Context:
A solution $(M^n, g(t))$ of the Ricci flow is said to encounter a Type III Singularity if $g(t)$ is defined for all $t \geq 0$ and: $$ \sup _{\mathcal{M}^{n} \times[0, \infty)} \|\operatorname{Rm}(\cdot, t) \| t<\infty $$ Similarly, if $g(t)$ is defined for all $t \geq 0$ but: $$ \sup _{\mathcal{M}^{n} \times[0, \infty)} \|\operatorname{Rm}(\cdot, t) \| t= \infty $$ the solution is said to encounter a Type IIb singularity.
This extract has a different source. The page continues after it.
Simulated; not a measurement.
{"formula": "CrV3S6", "space_group": "P-1", "property": "magnetic ground state among collinear orders", "method": {"name": "r²SCAN", "program": "dft", "known_error": "On metals of V to Ni other than oxides and halides in our tests, it told rightly whether a magnet has a net moment or is an antiferromagnet in 82 of 96, made strong magnets' net moments 14% too large on average, and gave moments to 13 of 22 that have no magnetic order. Its competing phases and elements may have used any of our builds. Put on one zero, their energies agreed within 0.13 meV per atom in nine of ten, but about one magnetic run in fifty ended in another state."}, "notes": ["The moments are spins alone, and a site's is that within a sphere whose radius is about 0.4 of its atom's shortest bond.", "A label such as V1 counts that element's sites, in the structure's order.", "Plain r²SCAN's moments in the antiferromagnetic metals that we tested were about right where the measured ones are large, but 1 to 2 μB too high where those are about 2 μB or less. Plain r²SCAN also gives moments, small or large, to many metals that have no magnetic order.", "Without a U, r²SCAN can turn an insulating sulfide or selenide with moments into a metal, as r²SCAN did GaV₄S₈ in our tests, though most such metals had no gap in HSE06 either."], "caution": "Some of these results are doubtful; see the notes after them.", "values": {"magnetic_order": "antiferromagnetic", "kind_of_order_is_decided_in_this_method": true, "net_moment_μB_per_formula_unit": 0.0, "site_moments_μB": {"Cr": [2.65, -2.65], "V1": [1.6, -1.6], "V2": [1.49, -1.49], "S2": [0.07, -0.07]}, "list_of_orders": [{"order": "spins opposed in all of the Cr–V2 pairs at 2.90 Å, none of the V2–V2 pairs at 3.14 Å, all of the V1–V2 pairs at 3.34 Å, all at 3.36 Å, all at 3.52 Å, none of the Cr–V1 pairs at 4.38 Å, all of the Cr–V2 pairs at 4.39 Å, none of the Cr–V1 pairs at 4.42 Å, all of the Cr–V2 pairs at 4.44 Å and none of the Cr–V1 pairs at 4.46 Å", "energy_meV_per_magnetic_atom": 0}, {"order": "spins opposed in none of the Cr–V2 pairs at 2.90 Å, none of the V2–V2 pairs at 3.14 Å, all of the V1–V2 pairs at 3.34 Å, all at 3.36 Å, none at 3.52 Å, none of the Cr–V1 pairs at 4.38 Å, all of the Cr–V2 pairs at 4.39 Å, all of the Cr–V1 pairs at 4.42 Å, all of the Cr–V2 pairs at 4.44 Å and all of the Cr–V1 pairs at 4.46 Å", "energy_meV_per_magnetic_atom": 8.2}, {"order": "spins opposed in all of the Cr–V2 pairs at 2.90 Å, all of the V2–V2 pairs at 3.14 Å, none of the V1–V2 pairs at 3.34 Å, all at 3.36 Å, all at 3.52 Å, none of the Cr–V1 pairs at 4.38 Å, all of the Cr–V2 pairs at 4.39 Å, none of the Cr–V1 pairs at 4.42 Å, none of the Cr–V2 pairs at 4.44 Å and all of the Cr–V1 pairs at 4.46 Å", "energy_meV_per_magnetic_atom": 11.6}, {"order": "the ground state's order (spins opposed in all of the Cr–V2 pairs at 2.90 Å, all of the V2–V2 pairs at 3.14 Å, all of the V1–V2 pairs at 3.34 Å, none at 3.36 Å, all at 3.52 Å, none of the Cr–V1 pairs at 4.38 Å, none of the Cr–V2 pairs at 4.39 Å, all of the Cr–V1 pairs at 4.42 Å, all of the Cr–V2 pairs at 4.44 Å and none of the Cr–V1 pairs at 4.46 Å)", "energy_meV_per_magnetic_atom": 28}, {"order": "Cr opposed to V (spins opposed in all of the Cr–V2 pairs at 2.90 Å, none of the V2–V2 pairs at 3.14 Å, none of the V1–V2 pairs at 3.34 Å, none at 3.36 Å, none at 3.52 Å, all of the Cr–V1 pairs at 4.38 Å, all of the Cr–V2 pairs at 4.39 Å, all of the Cr–V1 pairs at 4.42 Å, all of the Cr–V2 pairs at 4.44 Å and all of the Cr–V1 pairs at 4.46 Å)", "energy_meV_per_magnetic_atom": 51}]}, "structure": {"cell": {"a": 5.856, "b": 5.934, "c": 6.562, "alpha": 90.07, "beta": 115.7, "gamma": 120.33}, "sites": [["Cr", "1a", 0, 0, 0], ["V", "1g", 0, 0.5, 0.5], ["V", "2i", 0.3631, 0.1835, 0.5141], ["S", "2i", 0.1507, 0.9136, 0.739], ["S", "2i", 0.1599, 0.7493, 0.2454], ["S", "2i", 0.5008, 0.5901, 0.7514]], "relaxed_in": "r²SCAN", "starting_structure": "a calculated one from the Alexandria database"}, "ground_state": {"method": "r²SCAN", "program": "dft", "energy_above_hull_meV_per_atom": 39}, "notes_on_the_results": {"notes": ["By their coarse meshes of k-points, the list's energies can be several meV off.", "Spins are opposed in all of the Cr–V2 pairs at 2.92 Å and in none of the V1–V2 pairs at 3.27 Å. The spins form alternating (100) layers, 1.2 to 1.6 Å apart.", "This is the lowest state found from 19 collinear starts. The list's distances and energies, per Cr or V atom, are from rougher runs with fewer k-points, on the structure relaxed from parallel spins. With the two compared states relaxed and with the full k-points, this state lies 9.1 meV per Cr or V atom below the state that parallel spins led to. The order that is lowest in the list ends 9.1 meV per Cr or V atom above this one. Some spins of a parallel start turned over by themselves, so there is no relaxed parallel state to compare with. The list leaves out further states, from +12.5 up.", "This order ends lower than in the list, after a relaxation that strains the crystal by up to 1.8% and shifts atoms by up to 0.13 Å."]}}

Let $(M, g_0)$ be an Einstein manifold with $\text{Ric}_{g_0} = \lambda_0 g_0$. Then a solution to its Ricci flow is the family of metrics given by $g(t) = (1- 2\lambda_0 t)g_0$, which has scalar curvature given by $R(t) = \frac{\lambda_0 n}{1-2t}$. I'm trying to prove that if $\lambda_0 < 0$, a type III singularity happens and if $\lambda_0 = 0$, a type IIb singularity happens. In those cases obviously $g(t)$ is defined for all $t \geq 0$, but assuming without loss of generality that $\lambda_0 = -\frac{1}{2}$ in the first case, we have:
$$\|\text{Rm}(x, t)\| t = \frac{t}{1+t} \|\text{Rm}(x,0) \| \ \forall (x, t) \in M \times [0, \infty)$$
But I don't understand how we can bound this. And in the second case $\lambda_0 = 0$ we get$$\|\text{Rm}(x, t)\|t = t \|\text{Rm}(x,0) \|$$
But again, how is this unbounded? We only have control on the Ricci tensor, not on the curvature tensor (unless we're in dimension $\leq 3$ but that's a silly hypothesis).
EDIT: The case $\lambda_0 = 0$ is actually trivial, since for each $x_0 \in M$, it's clear that $\{\|\text{Rm}(x_0, t)\|t \ \vert \ t \geq 0 \}$ is unbounded.